Trinity helps her mother with the care of her brother and father, which, Tambra said, has made her a better Girl Scout and able to deal with emergencies.

Now a lifetime member, Trinity enjoyed all her years as a Girl Scout, from Daisy, to Brownie, Junior, Cadet, Senior and Ambassador. Although she’s ready for a break now, she said being a Girl Scout leader in the future is a possibility.

“I figured I liked it because of the cookies, plus all the activities,” she said.

She used to go to summer camp with the Scouts until marching band demanded her summers, plus she works as a model with a company in Raleigh.

A 'cookie CEO'

“Trinity is an amazing Girl Scout,” said Jennifer Pfister, spokesperson for the Virginia Skyline Council. “To manage the feat of selling 1,000-plus boxes of cookies for 13 years in a row is not only monumental and the first and only in our council, but also just truly spectacular to pull this off from 6 years old to 18 years old. She's truly one incredibly talented ‘Cookie CEO.’”

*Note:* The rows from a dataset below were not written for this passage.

Sr2H2O2ClBr (P3m1) by DSH -> calculated min. direct gap 7.641 eV
Al2WO6 (P-31m), at 10 GPa by B3PW91 -> calculated min. direct gap 4.697 eV
calcium thioaluminate (I422) by evGW@r²SCAN -> calculated min. direct gap 6.094 eV; vs observed: CaAl2S4 (Fddd): band gap 4.83 eV (single crystal, 13 K, optical absorption)
indium sulphide (Imm2), +2% [100] uniaxial strain, lateral dimensions fixed by HSE12 -> calculated min. direct gap 2.268 eV; vs observed: unstrained In2S3 (β, tetragonal, spinel type, I41/amd): smallest direct gap 2.03 eV
HfGeO4 (I-4m2) by DD-PBE0 -> calculated min. direct gap 5.995 eV
8H-carborundum, 2 GPa by PBEsol -> calculated min. direct gap 2.753 eV; vs observed: SiC (cubic, F-43m) at ambient pressure: smallest direct gap 6.0 eV (300 K)
Mg2Cd4TeSSe4 (C2/m), -2.25% (001) biaxial strain, out-of-plane dimension fixed by HSE06 -> calculated min. direct gap 0.449 eV, E(ε) − E(0) 11.48 meV per atom, direction-averaged in-plane stress σip (positive for tension) -3.804 GPa
RbKCaSnO4 (P2/m), -3% isotropic strain within the (001) plane by r2SCAN -> calculated min. direct gap 3.028 eV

Calculated properties

## (110) surface of molybdenum with a 2×1 superstructure of oxygen in threefold hollows at half-monolayer coverage, surface Mo atom (bonded to 2 O and 10 Mo, and to Cl of the adsorbate; 1.1 Å below the adsorbate-free surface's top heavy atom; one of 2 alike) beside reacted Si2Cl6 (split into Cl4Si2 (on O) and 2 × Cl (on Mo)), surface coverage 0.89 nm⁻²
r2SCAN+rVV10 results
remark: other products may be lower
distance from Mo to its nearest bonded O neighbour: 2.04 angstrom
largest bond length d(Mo–O): 2.06 angstrom
shortest Mo-Mo bond distance: 2.69 angstrom
longest Mo–Mo bond length: 3.16 angstrom
Mo–Cl(ads) bond length: 2.61 angstrom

Crystal & Symmetry & Method & Lowest zone-centre optic mode frequency (negative when imaginary) [cm^-1] \\
\hline
ordered MgS$_{0.2}$Se$_{0.8}$ & #71 & MACE-MPA-0 (machine-learned potential) & 84.47 \\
First-principles data

LaYO2I2 [Imma, no. 74] was studied in vdW-DF-cx, where its mixing enthalpy with respect to P4/nmm LaOI and P4/nmm YOI equals 14.95 meV per atom.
Simulation summary

SiMe3(NHSiMe3) adsorbed on bare NiSi(010), in the setting Pnma, whose b is the shortest axis (coverage 0.44 per nm², reacted: split into SiC3H9 (on Si) and SiC3H10N (on Si), 1 Si-N bond opened) was studied in rev-vdW-DF2 (remark: not checked against measurements; the thin slab distorts; the surface is metastable, as it has a lower form; other products may be lower), where its reactive adsorption energy from the gas (negative if exothermic) equals -1.80 eV.
Within RPBE-D3//r²SCAN+rVV10, Si2H6 adsorbed on Si(100)-(2×1), with one OH and one H on each dimer, and every OH on the same side of the row (coverage 0.85 per nm², reacted: split into SiH3 (on Si) and SiOH4 (with OH from the surface, unbound), 1 Si-Si bond opened) (remark: not checked against measurements; other products may be lower) is found to have a reactive adsorption energy from the gas (negative if exothermic) of -0.73 eV.
Ta(NtBu)(NEt2)3 adsorbed on hydroxylated monoclinic HfO2(-111), with 2.3 terminal OH and 2.3 bridging OH per nm² (coverage 0.57 per nm², reacted: TaC16H40N4 (with H from the surface, on O)) was studied in RPBE-D3//r²SCAN+rVV10 (remark: not checked against measurements; other products may be lower), where its reactive adsorption energy from the gas (negative if exothermic) equals -1.73 eV.
SiCl2 adsorbed on amorphous SiO2 with 4.1 OH per nm² (coverage 0.69 per nm², reacted: its Si on 1 O and 1 Si, inserted into a surface bond, and in the surface 1 Si-O bond opened) was studied in r²SCAN+rVV10 (remark: this method missed its lab check; one small patch, and a learned potential made the glass; the surface is metastable, as it has a lower form; other products may be lower), where its reactive adsorption energy from the gas (negative if exothermic) equals -2.11 eV.
H2 on θ = 0.5 ML O (threefold hollows, 2×1) on W(110) (coverage 0.88 per nm², reacted: split into 2 × H (on W), 1 H-H bond opened) was studied in rev-vdW-DF2 (remark: not checked against measurements; other products may be lower), where its reactive adsorption energy from the gas (negative if exothermic) equals -0.90 eV.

Pfister said that she has been interviewing and photographing the council’s top cookie achievers for many years at the String of Pearls celebration and has asked Trinity several times what her secret to successful cookie sales is. Trinity has never divulged it, however.

“She has always wisely stated, ‘It wouldn't be a secret if I told you,’” Pfister said. “So her success is truly her own, and whatever it was, it must have been magnificent to pull off this feat.”


Trinity Malone stands behind the signs in her yard celebrating her high school graduation. She was also recognized by the Girl Scouts for selling more than 1,000 boxes of cookies each year for the 13 years she has been a Girl Scout.

Her future

Trinity will be entering Averett University in the fall to major in psychology.

She plans on taking a break from scouting for now to do “what I need to do for college.”

She will live at home while going to school, but plans to leave Danville one day. Future goals include working in social work or as a case manager and then earning a master’s degree to become a psychologist.

Her mother is proud of her accomplishments.

“She keeps on pressing on in spite of the situation and circumstances of our home,” she said. “I tell her every day to keep pressing, pushing and praying in Jesus’s name because she can go anywhere or be anything she wants to be as long as she has the Lord.”

And Trinity’s favorite Girl Scout cookie? Thin Mints, of course.